Sep 11, 2009

Looking at Art


Valerio Mezzanotti for The New York Times Visitors at the Louvre: some engage directly with the art while others take pictures of pictures.

Back in August, Michael Kimmelman wrote a piece in the New York Times titled At Louvre, Many Stop to Snap but Few Stay to Focus. In it, Kimmelman argues that few people look at art slowly any more. He observes:

"Almost nobody, over the course of that hour or two, paused before any object for as long as a full minute."

He then goes on:

"At one time a highly educated Westerner read perhaps 100 books, all of them closely. Today we read hundreds of books, or maybe none, but rarely any with the same intensity. Travelers who took the Grand Tour across Europe during the 18th century spent months and years learning languages, meeting politicians, philosophers and artists and bore sketchbooks in which to draw and paint..."

Needless to say, according to Kimmelman, today we have lost something compared to earlier times. But his comparison is bizarre. He compares an earlier "highly educated Westerner" with today's general readership ("we"). His highly educated Westerner can only have been an ultra-wealthy gentry, since in Victorian times high-brow books cost far more than most could afford. One book of Wordsworth's poems cost as much as 100 pigs, for example. Meanwhile, we (the rest of us) read voraciously even then. Miners in the 1920s are documented reading 80 books a year on average. Not the 100 classics that Kimmelman refers to, but far more populist fare. In other words, plus sa change...

What irks me most about Kimmelman's article is that his main claim is that we don't look carefully anymore - but what he actually demonstrates is that journalists don't report carefully any more. Kimmelman makes no attempt to back up his opinion with any scientific research, cultural or social studies, consultation of experts, referencing of scholars, citing of statistics etc. In short, he practices precisely the kind of intellectual skimming he derides in art lookers. This is simply journalism on the fly. The difference between Kimmelman and his target, the lazy art tourist, is that he is writing front-page articles for the NYTimes.

(As an aside, many of the arguments from Krugman's article on Horse Race Reporting apply here).

Do people look at art more rapidly today? To answer that, we would need to know how long the average art goer spent in front of each artwork in previous decades. As far as I am aware, this data does not exist. They didn't use closed-circuit TVs in museums 100 years ago. Anything we say must be speculation.
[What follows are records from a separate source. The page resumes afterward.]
Computed values

At the GW (G0W0 from PBE) level, Sn₂PbBaO₆ (P4/mmm) (uniaxial strain ε = +1% along [001]) shows a theoretical direct gap E_g,dir of 3.062 eV.
At the PBE level, InGaAlN3 (P3m1) shows a lowest Γ-point phonon frequency excluding acoustic modes (imaginary reported as negative) of 88.05 cm-1.
According to r²SCAN, ordered HgSe₀.₂₅Te₀.₇₅ (P4̄3m) (uniaxial strain ε = -3.6% along [111]) has a mean atomic volume of 33 A^3/atom.
At the HSE06@PBE level, Mg2GeSiN4 (Pc) shows a theoretical E_gap of 4.8 eV.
[DFT (r2SCAN)] YScCSe (P-6m2): volume = 18.3 Å³ per atom
[hybrid DFT (HSE06)] Mg2Au4Se3S5 (P1): volume = 20.4 Å³ per atom
[DFT-LDA] RhPt2Zn (Cmmm), -1.5% biaxial strain in the (001) plane: volume = 13.6 Å³ per atom
[PET-OMat-S (machine-learned potential)] ordered Hf0.5Zr0.5Mn2 (F-43m), +1% uniaxial strain along [110]: volume = 14.3 Å³ per atom
[DFT (PBEsol)] MoSnO4 (P2_13), -1.5% biaxial strain in the (001) plane: volume = 15.7 Å³ per atom
[optB86b-vdW] IrNi2GaB (P4/mmm): volume = 11.9 Å³ per atom
[DFT (r2SCAN)] BaCuSn (P-6m2): volume = 30.2 Å³ per atom
[DFT (r2SCAN)] AuGaTe2 (I-42d), +2.4% uniaxial strain along [110]: volume = 30.3 Å³ per atom
[optPBE-vdW] Sr2Mg2SiGe (Pmc2_1): volume = 25.8 Å³ per atom
[DFT (r2SCAN)] In2Ga2AsSb3 (P-4m2): volume = 30.3 Å³ per atom
[DFT (r2SCAN)] NbLiCu4 (F-43m): volume = 13.1 Å³ per atom
[DFT (r2SCAN)] Al3PAs2 (P3m1): volume = 22.0 Å³ per atom
[N12] Sr2ZnAsBi (Cmc2_1): volume = 30.3 Å³ per atom
[r²SCAN+D3(BJ)] ordered K0.5Rb0.5Au (P4/mmm): volume = 30.9 Å³ per atom
[MACE-MPA-0 (machine-learned potential)] GaAlBP3 (P3m1): volume = 17.8 Å³ per atom
[DFT (PBEsol)] Ti2MoRu (Fm-3m): volume = 14.6 Å³ per atom
[DFT (PBEsol)] In3Al2N2P3 (R3m), +2.4% uniaxial strain along [1-100]: volume = 19.3 Å³ per atom
[hybrid DFT (HSE06)] Ba2ZrGeO6 (P4/mmm): volume = 13.4 Å³ per atom
[hybrid DFT (HSE06)] IrSi2 (P-62m): volume = 13.6 Å³ per atom
[PET-OMAD-S (machine-learned potential)] wurtzite ZnO (P63mc): volume = 11.8 Å³ per atom [expt.: volume 11.80 Å³/atom (diffraction)]
[PBEsol+D3(BJ)-ATM] CaSnF6 (Fm-3m): volume = 18.5 Å³ per atom
[DFT-LDA] WSSe (R3m), +0.5% biaxial strain in the (0001) plane: volume = 18.3 Å³ per atom
[sX-LDA] NaInSTe (Cc): volume = 30.4 Å³ per atom
[DFT (PBEsol)] Ag2GaBSe2S2 (C2): volume = 19.7 Å³ per atom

Re on Mo's site beside O on S's site in free-standing monolayer 2H-MoS2; HSE06 (remark: a hybrid suits the metal reservoir poorly; a lower bound, as the guest's own compounds aren't counted; not checked against measurements); formation energy when neutral (Mo-rich, with Re from hcp Re and O from O2 gas) -0.47 eV; formation energy when neutral (S-rich, with Re from hcp Re and O from O2 gas) -1.93 eV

Calculated properties

crystal  space group  theory  result
Cs3RbCu2P2  Pm  r2SCAN+rVV10  mean Bader charge (Cs) 0.68 e; mean Bader charge (Rb) 0.73 e; mean Bader charge (Cu) -0.08 e; mean Bader charge (P) -1.30 e
Al5Pd6Ti  Immm  DFT-r2SCAN  nearest neighbours (Pd–Al) 2.65 Å; nearest neighbours (Ti–Pd) 2.66 Å
GaCdTlF6  Imma  r2SCAN shifted to the HSE06 gap  onset of direct absorption at 1 per μm 5.95 eV; calculated onset above band gap 0.26 eV; onset of direct absorption at 10 per μm 6.02 eV; direct absorption at 589 nm 0.00 per μm; efficiency of an ideal solar cell 0.5 μm thick by direct absorption 0.0 %
ZnPdF6  R-3  DFT-r2SCAN  field gradient Vzz (Zn) -0.89 ×10²¹ V/m²; field gradient's asymmetry (Zn) 0.00; quadrupole coupling size (Zn) 2.61 MHz; highest NQR line (Zn) 0.784 MHz; field gradient Vzz (F) 22.9 ×10²¹ V/m²; field gradient's asymmetry (F) 0.22
PaCuTlSe3  Cmcm  r2SCAN+rVV10  volume 26 Å³/atom
C3H10CaCl2N2O4  P-1  r2SCAN+rVV10  shear modulus 8.3 GPa; Young's modulus 22.0 GPa; Poisson ratio 0.32; density 1.73 g/cm³; hydrostatic bulk modulus 18.2 GPa; universal anisotropy index 4.4
tetragonal CoMg2H5  -  DFT-r2SCAN  mean Bader charge (Mg) 1.67 e; mean Bader charge (Co) -0.43 e; mean Bader charge (H) -0.58 e
Pt4PdW  Pmmm  DFT-r2SCAN  reflectance (450 nm) 66 %; reflectance (550 nm) 68 %; reflectance (633 nm) 68 %; reflectance (650 nm) 68 %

With r2SCAN on HSE06 geometries, we obtain for the Se–vacancy pair in c-Si (charge +1, spin 1/2, about Cs symmetry, nucleus: Si with 4 Si at 2.35 to 2.36 Å, 5.89 Å from the atom with the most spin) a spin-up minus spin-down electron count in the atom's Voronoi cell of 0.015 electrons.
With r2SCAN on HSE06 geometries, we obtain for P on Si's site next to interstitial N in 4H-SiC (P63mc) (4H polytype, charge +1, spin 1/2, on the quasi-cubic site of Si, about C1 symmetry, nucleus: C with 1 N at 1.36 Å, 1 P at 1.73 Å and 1 Si at 1.82 Å, with the most spin) a spin-up minus spin-down electron count in the atom's Voronoi cell of 0.658 electrons.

DFT results

gas-phase reaction Ga(Me-amd) → Ga + Me-amd, Me-amd: N,N'-dimethylacetamidinato
functional: a collision-limit estimate on PBE0-D3(BJ)
remark: not checked against measurements
log10 of the upper limit to the high-pressure-limit rate constant (s⁻¹) at 200 °C: -21.7
log10 of the upper limit to the high-pressure-limit rate constant (s⁻¹) at 300 °C: -15.1
log10 of the upper limit to the high-pressure-limit rate constant (s⁻¹) at 400 °C: -10.4

B2H6 on an a-Si3N4 slab with 4.3 NH2 and 4.3 NH per nm², adsorbed without dissociation, 0.86/nm²
functional: RPBE-D3//r²SCAN+rVV10
remark: not checked against measurements; one small patch, and a learned potential made the glass; the surface is metastable, as it has a lower form; at best metastable, as a reacted form is lower in r2SCAN+rVV10
adsorption energy, defined as E(adsorbate/surface) − E(surface) − E(free adsorbate): -0.41 eV

bare tungsten(110), bis(ethylbenzene)molybdenum adsorbed on a full inhibitor layer of acetic acid (bound by AcOH → C2H3O2* + ½ H2; 7.4 per nm²), 1.48 nm² supercell
functional: transition-state theory on r²SCAN+rVV10
remark: not checked against measurements; with estimated vibrations
Arrhenius activation energy Ea,des for desorption of the intact molecule, T = 250 °C: 0.65 eV
log10 of the prefactor of molecular desorption in s⁻¹ at 250 °C: 18.4
log10(k_des/s⁻¹) for molecular desorption at 150 °C: 10.7
log10(k_des/s⁻¹) for molecular desorption at 250 °C: 12.2

wurtzite-type AlN with zinc substituted on 16.7% and hafnium on 16.7% of the cation sites, (0001) film, equibiaxial strain -2%, one SQS realization (Al32Zn8Hf8N48), single polarization domain
functional: r²SCAN+rVV10
remark: this method missed its lab check
d33,f (clamped film, out-of-plane): 5.18 pm/V

gas-phase reaction Al(CH3)BrCl → Al(CH3)Cl + Br
functional: optB88-vdW//PBE0-D3(BJ)
remark: not checked against measurements
ΔH_rxn at 298 K: 405.8 kJ mol⁻¹

gas-phase reaction SbH2(NEt2) → SbH2(NHEt) + C2H4
functional: PBE0-D3(BJ)
remark: not checked against measurements
heat of reaction at 298 K (ΔH, negative if exothermic): 84.7 kJ mol⁻¹
ΔS_rxn at 298 K and 1 bar: 165 J/(mol K)

the reaction Ru(C2H5)(CO)2* → Ru(CO)2* + C2H5* on Ru(10-15)
functional: harmonic transition-state theory on RPBE//rev-vdW-DF2
log10 of the forward rate coefficient in s⁻¹ at 200 °C: 13.0
log10 of the forward rate coefficient in s⁻¹ at 300 °C: 13.1
log10 of the forward rate coefficient in s⁻¹ at 400 °C: 13.1
log10 of the site-normalized backward rate constant in s⁻¹ at unit coverages, 300 °C: 9.1

α-cristobalite SiO2(101) with 4.9 single silanols per nm², band of the rock of CH3 bonded to N (the 3rd highest in wavenumber of 5 such; 2 modes per cell) at the reacting site after the step O-H* + SiMe2(NMe2)2 → O-SiMe(NMe2)2* + CH4, 1.6 nm² cell
functional: r²SCAN+rVV10
remark: such values missed their lab check in r2SCAN+rVV10; the product may have lower forms
intensity-weighted band centre (harmonic): 1174 cm⁻¹
harmonic wavenumber ν̃ of the deuterated analogue (D instead of H): 941 cm⁻¹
First-principles data

Compound  Case  Functional  Remark  Thermochemical reaction threshold ΔE(0 K) [eV]
polar dissociation of an isolated AlF2I molecule to AlF2⁺ and I⁻ by electron impact  -  CCSD(T)//ωB97X-D3(BJ)  not checked against measurements  9.14
gas-phase dissociative ionization e⁻ + CF3C≡CF → CF3CC + F⁺ + 2 e⁻  parent molecule: tetrafluoropropyne  B2GP-PLYP-D3(BJ)//ωB97X-D3(BJ)  this method's mean absolute error is over its lab check's limit  23.07
dissociative electron attachment to gas-phase SnOCl yielding Cl⁻ and SnO  -  CCSD(T)//ωB97X-D3(BJ)  not checked against measurements  -1.86
gas-phase dissociative ionization e⁻ + Zr(iPr)Cl3 → ZrCl3 + iPr⁺ + 2 e⁻  -  PBE0-D3(BJ)//ωB97X-D3(BJ)  not checked against measurements  9.97
the gas-phase dissociative ionization e⁻ + AlMe3(OH2) → AlMe2(OH2)⁺ + CH3 + 2 e⁻  -  r²SCAN-D4//ωB97X-D3(BJ)  not checked against measurements  8.45
gas-phase DEA channel Ti(SiH3)4 + e⁻ → Ti(SiH3)3 + SiH3⁻  -  r²SCAN-D4//ωB97X-D3(BJ)  not checked against measurements  0.50
gas-phase dissociative electron attachment e⁻ + SiMe2(NH2) → SiMe2 + NH2⁻  -  B2GP-PLYP-D3(BJ)//ωB97X-D3(BJ)  not checked against measurements  2.83
dissociative electron attachment to gas-phase SnH3F yielding H⁻ and SnH2F  -  CCSD(T)//ωB97X-D3(BJ)  not checked against measurements  2.49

There is a deeper problem. The "we" that we are talking about has changed. Art audiences have risen dramatically in the last few decades. For example, the Tate Modern is the second most visited destination in England today. That is a lot of eyeballs. Do we look at art differently? Or is it instead that different people are looking? What was a fairly self-selected group of serious art lovers has become "diluted" by a more diverse group of people visiting museums for many reasons. In other words, perhaps the apparent increase in people wandering around museums casually is not a cognitive change in our visual attention, but simply a reflection of a broader and more diverse population of artgoers.

These questions are beyond Kimmelman, who prefers unsubstantiated statements. He writes "Cameras replaced sketching by the last century." Which is like saying "TV replaced radio by the last century." It sounds good. So does my radio, by the way, which works great today. Sketching is still with us. Is it any more or less "normal" than it was 100 years ago? Again, answering that question in a meaningful way requires far more of an investigation than Kimmelman provides.

Kimmelman identifies the digital camera as the enemy of looking. Is that really the case? Why not target postcards, also? After all, they too enable art visitors to think "I won't bother looking, I can always buy a postcard." The argument about digital technology is inconclusive at best. Clive Thompson in Wired Magazine recently wrote a profile of Andrea Lunsford. Lunsford is a professor of writing and rhetoric at Stanford. She recently conducted a survey of over 14,000 writing samples and concluded that, rather than killing writing, technology has created "a literacy revolution the likes of which we haven't seen since Greek civilization." I can think of no reason why Lunsford's observations would not also extend to the visual.